Back to course overview
Module 3Dashboards & storytelling 13 min

Data narratives

Answer first, evidence second, ask third: the executive narrative structure, and how to use AI as a drafting partner without letting it sand off your point.

Analysts naturally tell stories in the order they lived them: here's what I looked at, here's what I tried, here's what I found, and finally — with ten seconds of meeting left — here's what I recommend. Executives process in exactly the reverse order. The fix is the oldest structure in consulting, and it works because it matches how busy people actually listen:

  1. The answer. One sentence, first. 'The refund spike is transit damage on Gear items, almost certainly caused by April's packaging switch; it's costing roughly $X a month and there's a targeted fix.'
  2. The evidence, in three beats. Localized (one category, one channel), timed (bends in April), mechanism-matched (damage reasons tripled while everything else shrank). Each beat is one chart-sentence from the previous lesson.
  3. The ask. What you need decided, by whom, by when: 'Approve the fragile-flag audit and packaging exception for Gear; decision needed before the holiday-volume ramp.'

Everything else — methodology, alternatives killed, the fragile-flag caveat — goes in the appendix, present but not presented. The narrative isn't dumbed down; it's sequenced for a decision. The depth is one question away, which is exactly where a decision-maker wants it.

Drafting with AI without losing your edge

Prompt to try

Turn my findings memo [paste] into an answer-first executive narrative: 1 answer sentence, 3 evidence beats (each mapping to one chart), 1 specific ask with owner and deadline. Constraints: no hedging words (somewhat, fairly, quite), no jargon, keep MY uncertainty statement about the fragile-flag audit intact and prominent - do not soften it, do not bury it. Then give me a version that is 30% shorter, and tell me what you cut so I can veto.

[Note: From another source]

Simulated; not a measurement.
{"formula": "FeCH3PO3·H2O", "space_group": "P2_1", "property": "band gap", "method": {"name": "HSE06, without phonons or spin–orbit coupling", "program": "dft", "known_error": "In our tests on 44 magnetic insulators of 3d metals, HSE06 missed the measured gap, mostly an edge of absorption, by 0.7 eV on average, and was usually too wide."}, "notes": ["Excitations within a partly filled d shell can absorb light far below this gap.", "Coordinates of k are in the reciprocal axes of the conventional cell.", "The remaining notes are on the crystal's structure and ground state.", "r²SCAN+rVV10 can choose the wrong magnetic order, or give one to a crystal that really has none."], "caution": "The crystal's structure or ground state is in some doubt; see the notes after the results.", "values": {"band_gap_eV": 4.11, "gap_type": "indirect, but nearly direct", "valence_top_at": "zone-boundary point k = (0.5, 0.5, 0)", "conduction_bottom_at": "Γ", "least_direct_gap_eV": 4.12, "least_direct_gap_at": "Γ"}, "structure": {"cell": {"a": 5.662, "b": 4.751, "c": 8.596, "beta": 90.47}, "sites": [["Fe", "2a", 0.2458, 0, 0.4737], ["H", "2a", 0.0804, 0.4263, 0.9465], ["H", "2a", 0.0866, 0.3939, 0.2861], ["H", "2a", 0.2536, 0.1203, 0.9115], ["H", "2a", 0.3571, 0.4511, 0.2976], ["H", "2a", 0.3925, 0.444, 0.9623], ["C", "2a", 0.2458, 0.3485, 0.8986], ["P", "2a", 0.2614, 0.4364, 0.697], ["O", "2a", 0.0533, 0.287, 0.6106], ["O", "2a", 0.2401, 0.3025, 0.2835], ["O", "2a", 0.2543, 0.7526, 0.6782], ["O", "2a", 0.4868, 0.2978, 0.6288]], "relaxed_in": "r²SCAN+rVV10", "starting_structure": "a calculated one from the Materials Project"}, "ground_state": {"method": "r²SCAN+rVV10", "program": "dft", "energy_above_hull_meV_per_atom": 44, "band_gap_eV": 1.37, "magnetic_order": "antiferromagnetic"}, "notes_on_the_results": {"notes": ["The remaining notes are on the crystal's structure and ground state.", "The crystal's relaxation began in space group Pc with 24 atoms in the primitive cell, and didn't keep that symmetry."]}, "run_times": {"this_property": ["HSE06 single point with band energies (24 atoms, 32 k-points, bands at 8 k-points, spin-polarised): 95 s on 16 vCPUs (AMD EPYC)."]}}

Two instructions matter: protecting your uncertainty statement (AI's instinct is to smooth it away, and smoothing it away is how analysts get burned), and the 'tell me what you cut' clause — AI trims quietly, and sometimes it trims the point.

Read it aloud once

AI drafts have a tell: every sentence the same length, every point weighted equally, a faint press-release sheen. Read the narrative aloud once and roughen it where you stumble — shorten the answer sentence, let the key number stand alone. Sixty seconds of your voice on top of the machine's structure is the ratio that works.